The ghost of Saturday night

Even though I found her story a bit on the stalkerish side, I reached out. At the start, I got spaghetti out of it.

At that point in my writing career, I was hitting three writing groups a week. Sunday (which I eventually led for like four years), Tuesday, and Wednesday. A typical week for me when I was driving is that I’d generate 3000-4000 words, then cull it down to around to 2000 for group consumption. Basically, run the rough draft by the Sunday group, take the revision to Tuesday, the next revision to Wednesday.

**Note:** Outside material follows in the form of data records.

Computed values

SG4 predicts that InBPSb [Pmm2, No. 25] has a DOS near EF (about ±0.2 eV) of 0.252 states/eV per atom. r²SCAN+SOC predicts that In2GaTe2Se [P-3m1, No. 164] (+3% (11-20) biaxial strain, out-of-plane dimension fixed) (remark: doubtful) has a DOS near EF (about ±0.2 eV) of 0.426 states/eV per atom. r2SCAN meta-GGA predicts that In4AlAs3Sb2 [R3m, No. 160] (biaxially strained by -0.75% in the (0001) plane) has a DOS near EF (about ±0.2 eV) of 0.030 states/eV per atom, a total energy per atom referenced to zero strain of 1.159 meV per atom and an average of the two in-plane principal stresses (tension taken as positive) of -0.838 GPa. HSE06 hybrid DFT predicts that Zr4CuAg [P4/mmm, No. 123] has a DOS near EF (about ±0.2 eV) of 0.492 states/eV per atom. r2SCAN meta-GGA predicts that TaTi3Si2Ge2 [Pm, No. 6] has a DOS near EF (about ±0.2 eV) of 0.516 states/eV per atom. r²SCAN+D3(BJ) predicts that TiSSe [R-3m] has a DOS near EF (about ±0.2 eV) of 0.178 states/eV per atom. r2SCAN meta-GGA predicts that Sc4Ir2Au [R-3m, No. 166] has a DOS near EF (about ±0.2 eV) of 0.460 states/eV per atom. rVV10 gives V2Se [P4/nmm, No. 129] a DOS near EF (about ±0.2 eV) of 0.869 states/eV per atom. r²SCAN+SOC predicts that Sc2GaC [P63/mmc] has a DOS near EF (about ±0.2 eV) of 0.572 states/eV per atom. GGA-PBEsol predicts that B19 TiAu [Pmma, No. 51] (biaxially strained by +1% in the (001) plane) (remark: doubtful: the average over energy may be far from the value at the Fermi level itself, and can even change the other way) has a DOS near EF (about ±0.2 eV) of 1.001 states/eV per atom. HISS gives BaCd2AuZn [I4mm, No. 107] a DOS near EF (about ±0.2 eV) of 0.530 states/eV per atom. HSE06 hybrid DFT predicts that Ti4N3 [Cmmm] has a DOS near EF (about ±0.2 eV) of 0.396 states/eV per atom, a Hill-averaged shear modulus GH of 118.4 GPa, a Hill Young's modulus EH of 307.1 GPa, a Poisson's ratio (Voigt–Reuss–Hill average) of 0.296, an aggregate compressional wave velocity VP of 8.827 km/s and a polycrystalline transverse sound velocity of 4.749 km/s.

| compound | symmetry | system | functional | result |
|---|---|---|---|---|
| Mg15Sb | P-6m2 | neutral Mg vacancy (site 2 of 5), 48-atom cell | LDA | density of states within about 0.4 eV of the Fermi level 0.420 states/eV per atom |
| Ti$_{4}$ZnInO$_{2}$ | P$\bar{6}$m2, No. 187 | - | BEEF-vdW | density of states within about 0.4 eV of the Fermi level 0.705 states/eV per atom |
| Ca$_{2}$Ir$_{2}$GaSi | P4mm, No. 99 | - | AM05 | density of states within about 0.4 eV of the Fermi level 0.418 states/eV per atom |
| Zr$_{2}$TaMoC$_{4}$ | P1, No. 1 | - | MS0 | density of states within about 0.4 eV of the Fermi level 0.352 states/eV per atom |
| La4Pt3Cu | Pmm2 | - | EV93 | density of states within about 0.4 eV of the Fermi level 0.821 states/eV per atom |
| PtZn8 | I4/mmm | - | LDA | density of states within about 0.4 eV of the Fermi level 0.261 states/eV per atom |
| SrCu2Al3 | Cmcm | neutral Sr vacancy, 24-atom cell | HSE06 | density of states within about 0.4 eV of the Fermi level 0.264 states/eV per atom |
| MgSc$_{2}$Pd$_{3}$ | P4/mmm, No. 123 | - | r2SCAN | density of states within about 0.4 eV of the Fermi level 0.498 states/eV per atom |
| Ba2Pd4SnSb3 | C222 | - | r²SCAN+rVV10 | density of states within about 0.4 eV of the Fermi level 0.493 states/eV per atom |
| FeCo$_{7}$Pd$_{4}$ | P3m1, No. 156 | Zn atom occupying a Co lattice site (site 1 of 7), with 3.57% zinc | LDA | density of states within about 0.4 eV of the Fermi level 1.247 states/eV per atom; spin polarisation near the Fermi level -41.64 %; net spin moment of the cell 58.9 μB; largest spin moment on one atom 2.302 μB |
| FeCo$_{2}$B$_{4}$ | Immm, No. 71 | - | r²SCAN+rVV10 | density of states within about 0.4 eV of the Fermi level 0.349 states/eV per atom; spin polarisation near the Fermi level 10.73 %; largest spin moment on one atom 2.098 μB |
| Mg2InGa | P4/mmm | - | LDA | density of states within about 0.4 eV of the Fermi level 0.388 states/eV per atom |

Task: estimate the PET-OMAD-S+D3(BJ) (machine-learned potential) result for rhombohedral Bi2Se3 (R-3m).
Answer: mean atomic volume 27 A^3/atom
Experiment gives it a volume of 28.38 Å³/atom (diffraction).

Sundays were a sober affair at Fair Trade and could go from four to twenty-four attendees on any given Sunday. The place was always accommodating and we never had to fight for space (didn't hurt that it was a mellow coffee-shopped vibe). Tuesdays were at Carly’s and were boozy enough to be interesting, especially since it attracted a fair amount of ASU Virginia Piper people (if you don’t know… oh well). Wednesdays were largely a Sci-Fi sausage fest and it was at one of those meetings that I met Shari.

Writing group meant you printed copies of your work so the rest of us could mark it up. Shari’s copy was red-inked and shouting and, when we got past him reading, she lit into him. I’d been attending these groups for over a year and I’d never heard anyone roast another writer like she did. And it wasn’t rude, it was just a masterfully constructed logical takedown of his narrative.

Of course, I was attracted.

Turned out, she’s an ASU professor of philosophy which, well, I only have a BA in philosophy but I could never nail down what tradition she was coming from. Ever. Years later, I couldn’t tell you.

She asked me over for spaghetti and we really hit it off. Drank a couple bottles of wine, hit a pipe continuously, and talked philosophy (and other things) late into the morning. Then fucked.

Well, that turned into a year. And it really worked out because, the taxi industry went tits up. My boss pleaded with me to come out and drive while Shari pleaded with me to move in, drop the cab gig, and just write. She’d pay the bills, I’d take care of her pets and house, write, and play in the kitchen. And it was an awesome kitchen—huge double oven, a six-burner stove. Home all day, writing (eventually up to chapter ten), I got into cooking shows and actually cooking. And got really good at it.

When I moved in with Shari, I was writing chapters six and seven in tandem, weaving in different narratives and trying to keep the timeline consistent. Chapters eight through ten (and some of eleven) got worked there while I made some amazing food.